If you ask, ‘Does this make you feel upset?’ They can simply answer, ‘Yes,’ or ‘No.’

Instead, you might say, ‘It sounds like this makes you feel upset. Is that how you would describe what you're feeling? What other emotions are you experiencing?’

Again, you're asking questions that invite a fuller response instead of a simple yes or no.”

Professor Abigail Munroe: “Listening is understanding before responding.

Listening and question-asking go hand in hand because when you're actively listening, your questions become much better informed.

Listening doesn't mean you're agreeing with everything they say. Listening doesn't mean you're ignoring danger if they present something concerning. Listening simply means understanding before you respond and move forward.”

Professor Abigail Dominiak: “Follow-up questions are very powerful when it comes to coaching.

If your client says, ‘I'm overwhelmed,’ a weak response is simply, ‘Tell me more.’

A stronger response might be, ‘What's creating the most pressure right now?’

If your client says, ‘My family expects a lot from me,’ you might ask, ‘Can you give me an example of that?’, ‘How do you usually respond?’, ‘How is this affecting you?’

Professor Abigail Munroe:  Those follow-up questions are so powerful.

Another key skill is reflecting back what you hear.

People often discover answers simply by hearing themselves.

Sometimes, when we get talking, we don't even realize what we're saying. We don't identify the patterns we're presenting.

So when the coach says, ‘It sounds like you're really frustrated,’ or, ‘What I'm hearing is...,’ or, ‘You've mentioned that several times. That seems important,’ it can really help.

Professor Abigail Dominiak:  I remember during the practicums, we practiced reflecting back what we heard.

Sometimes you'd say, ‘It sounds like you're feeling this way,’ and they'd respond, ‘No, that's actually not what I'm saying.’

Then you can say, ‘Okay, help me understand.’

Other times they'll say, ‘Yes, that's exactly what I'm saying.
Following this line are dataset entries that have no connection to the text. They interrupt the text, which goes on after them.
MgHgZnTe3 (space group Imm2) (+2% uniaxial strain along [010]) was studied in GGA-PBEsol, where its hole effective mass (harmonic mean over directions) equals 0.165 m_e, its strain energy equals 1.661 meV atom⁻¹ and its uniaxial stress (tension positive) equals 0.864 GPa.
An ultrathin sheet of NbMoS₃Se (in-plane strain: +1%, biaxial) was studied in DFT-LDA, where its electronic density of states near the Fermi level (within about 0.2 eV) equals 0.546 states/eV per atom.
LaNbO4 (space group P-4m2) (on the lattice of LuNbO4) was studied in r²SCAN, where its hole effective mass (harmonic mean over directions) equals 1.109 m_e.
AuAgSc2 (space group Fm-3m) was studied in optB88-vdW, where its minimum optical phonon frequency ω_min at the Γ point (imaginary modes negative) equals 61.19 1/cm.
lead iron niobium oxide (Pb₂FeNbO₆) (space group P4/mmm, tetragonal) ((100) plane strained biaxially by -1%) was studied in SevenNet-0 (machine-learned potential), where its volume equals 13.2 Å³ per atom.
vanadium niobium oxide (VNbO₄) (space group Cmmm, orthorhombic) (+2% biaxial (100) strain at constant perpendicular cell length) was studied in AM05, where its net magnetization equals 0.33 μB/atom.
Within r²SCAN, Sn9Pb3O16 (space group C222) is found to have a hole effective mass (harmonic mean over directions) of 0.942 m_e.
monoclinic Ba₂BiTaO₆ was studied in GGA-PBEsol (remark: doubtful: it includes the strain energy of another functional's geometry), where its E_f equals -2.58 eV/atom.
Within PET-OMAD-S+D3(BJ) (machine-learned potential), indium aluminum phosphide (In₂Al₃P₅) (space group Imm2, orthorhombic) ((100) plane strained biaxially by -1%) is found to have a strain energy of 2.073 meV atom⁻¹ and an average in-plane stress (σxx + σyy)/2 (tensile > 0) of -1.522 GPa.
CsCl-type PdLi (space group Pm-3m) (-1% biaxial strain in the (001) plane) was studied in GGA-PBEsol, where its minimum optical phonon frequency ω_min at the Γ point (imaginary modes negative) equals 396.2 1/cm.
Within GGA-PBE, monoclinic In₂Ge₂O₇ is found to have a minimum distance from In to its nearest neighbors of 2.152 Å and a maximum first-shell In–neighbour separation r_max of 2.255 Å.
A sheet of CaZnBr4 was studied in MS2, where its IP equals 7.55 eV.
lithium barium magnesium oxide (Li₂Ba₂Mg₂O₅) (space group P-3m1, trigonal) was studied in MACE-MPA-0 (machine-learned potential), where its bulk elastic modulus equals 86 GPa.
Within PBE+D3(BJ), InVP2Br2 (space group P-6m2) (-1% uniaxial strain along [1-100]) is found to have a calculated band-gap energy of 0.00 eV.
SnSiO4 (space group P2) was studied in SevenNet-l3i5+D3(BJ) (machine-learned potential), where its bulk elastic modulus equals 24 GPa.
Within SevenNet-0 (machine-learned potential), LaLu₂SbO₆ (space group R32, rhombohedral) is found to have a minimum optical phonon frequency ω_min at the Γ point (imaginary modes negative) of -111.4 1/cm.
intermetallic MnFeCo₃Ni₃ (space group P4mm, tetragonal) was studied in MACE-MPA-0 (machine-learned potential) (remark: without LO-TO splitting), where its ω_max(Γ) equals 244 1/cm.
Within GGA-PBEsol, anatase HfO₂ (remark: without LO-TO splitting) is found to have an ω_max(Γ) of 659 1/cm. Experiment gives HfO2 (monoclinic, P21/c) a highest zone-centre phonon of 774 cm⁻¹ (highest Raman-active mode, Raman spectroscopy).
Within RPBE, NbWS₂Se₂ (space group P-6m2, hexagonal) is found to have an electronic density of states near the Fermi level (within about 0.2 eV) of 0.493 states/eV per atom.
scandium zinc aluminum oxide (ScZnAlO₄) (space group R3m, rhombohedral) ((0001) plane strained biaxially by -2.4%) was studied in r²SCAN, where its electron effective mass m* equals 0.45 m_e.
Within GGA-PBE, intermetallic NiFe₅Pt₂ (space group Cmmm, orthorhombic) is found to have a net magnetization of 1.88 μB/atom.
Within PW91, Fe₆GeSi (space group P4/mmm, tetragonal) ((001) plane strained biaxially by -2%) is found to have a calculated band-gap energy of 0.00 eV.
Within GGA-PBEsol, lead tin hafnium oxide (PbSnHf₂O₆) (space group P4/mmm, tetragonal) is found to have a volume of 13.8 Å³ per atom.
Within BLYP, intermetallic SrBi₂ (space group Cmcm, orthorhombic) is found to have a volume of 37.5 Å³ per atom.
Within DFT-LDA, TiNbSi4 (space group Pmma) (-3% biaxial strain in the (001) plane) is found to have an electronic density of states near the Fermi level (within about 0.4 eV) of 0.360 states/eV per atom.
SnSeTe (space group P-3m1, trigonal) was studied in vdW-DF-cx, where its volume equals 29.3 Å³ per atom.
Within r²SCAN, an ultrathin sheet of SnGeBi₄Se₈ (in-plane strain: -1.2%, biaxial) (remark: doubtful) is found to have an IP of 5.80 eV.
Within GGA-PBE, GeSiO4 (space group P21/c) (+2% uniaxial strain along [001]) is found to have a volume of 9.0 Å³ per atom.
WMoSe₂Te₂ (space group P3m1, trigonal) was studied in r2SCAN+D3(BJ), where its volume equals 22.9 Å³ per atom.
Within GGA-PBE, L12 Pd₃Fe is found to have a minimum optical phonon frequency ω_min at the Γ point (imaginary modes negative) of 125.4 1/cm.
Within GGA-PBE, intermetallic PbSn₂ (space group P2, monoclinic) (remark: doubtful: it includes the strain energy of another functional's geometry) is found to have an E_f of 0.09 eV/atom.
Within GGA-PBEsol, CsCNS (space group Pnma, orthorhombic) (remark: doubtful) is found to have a hole effective mass (harmonic mean over directions) of 4.438 m_e.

You're right—I do keep mentioning that.’

Reflecting back really helps people process.”

Professor Abigail Munroe: “So, when should you not ask more questions?

We've talked a lot about asking questions and how important they are, but sometimes coaches think every response has to be another question. That's not necessarily the case. A conversation isn't always just question asking.

If you overdo it, the questions can begin to feel mechanical, almost like the client is wondering, ‘Are you ever going to respond to anything I say?’

Especially if someone shares something really heavy, it's appropriate to have a human response.

Acknowledge the emotion. Allow some silence. Reflect back what you heard.

You might simply say, ‘Wow...that sounds really difficult,’ and then pause.

Sometimes just giving the client space is exactly what's needed.”

Professor Abigail Dominiak: “So why not just give advice? Because that's what makes Soul Coaching distinct.

Questions matter because they help us see the whole person, not just the presenting issue.

They help us understand what's happening beneath the surface. They honor a person's God-given responsibility and agency. They encourage reflection, discernment, and growth. They help people discover their next faithful step.

I love that phrase—honoring a person's God-given responsibility and agency. That's what I love about coaching and what makes it so distinct.

You're really trying to honor and empower the person to make a wise decision in their own life.

When we ask good questions, we're not merely gathering information—we're helping people better understand their life before God.”